WIRES NOT INCLUDED
When it comes to streaming audio, not all wireless sources are created equally, and it’s worth considering the two most popular standards, namely Bluetooth and Wi-fi, using technology such as Apple’s proprietary Airplay streaming. While Bluetooth is the most often used way of easily connecting, for example, a smartphone with a speaker or stereo, it operates on the 2.4-gigahertz frequency and has a relatively narrow bandwidth and a maximum line-of-sight range of about 30 feet.

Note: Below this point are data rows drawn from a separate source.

Relaxed crystal structures

CoGaCrO4 (Imma), relaxed in r2SCAN:
{"group": "Imma", "cell": {"a": 5.878, "b": 5.896, "c": 8.339}, "sites": [["Co", "4e", 0, 0.25, 0.1248], ["Cr", "4b", 0, 0, 0.5], ["Ga", "4d", 0.25, 0.25, 0.75], ["O", "8h", 0, 0.9763, 0.2614], ["O", "8i", 0.2729, 0.25, 0.9884]]}

MnGaRuO6 (P42nm), relaxed in r2SCAN:
{"group": "P4_2nm", "cell": {"a": 4.496, "c": 8.845}, "sites": [["Ga", "2a", 0, 0, 0], ["Mn", "2a", 0, 0, 0.3305], ["Ru", "2a", 0, 0, 0.667], ["O", "4c", 0.3102, 0.3102, 0.995], ["O", "4c", 0.2991, 0.2991, 0.3304], ["O", "4c", 0.3074, 0.3074, 0.67]]}

Ga2CrMoO6 (R3), relaxed in r2SCAN:
{"group": "R3", "cell": {"a": 5.023, "c": 13.997}, "sites": [["Ga", "3a", 0, 0, 0.144], ["Cr", "3a", 0, 0, 0.3437], ["Mo", "3a", 0, 0, 0.6513], ["Ga", "3a", 0, 0, 0.8529], ["O", "9b", 0.3067, 0.018, 0.246], ["O", "9b", 0.6878, 0.0038, 0.7518]]}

In comparison, Wi-fi networks typically operate on 2.4-, 3.6- or 5-gigahertz frequencies, and have considerably higher bandwidths and maximum ranges of about 300 feet. However, they require a third-party wireless router (commonly available, from $70) and a wireless local area network to pair, for example, a smartphone with a stereo control head. (Alternatively, systems with built-in Wi-fi access points, such as Fusion’s Apollo series, eliminate the need for a router and wireless network.) While maintaining a router and wireless network requires some additional cost and low-level administrative complexity, it allows for larger, higher-resolution audio files to be shared, which is music to the ears of audiophiles who demand so-called lossless, or uncompressed, audio files.
Determining the right wireless option for your boat should depend on the quality (or size) of your audio source files, what wireless network exists or can be added, and how seriously you take your music quality.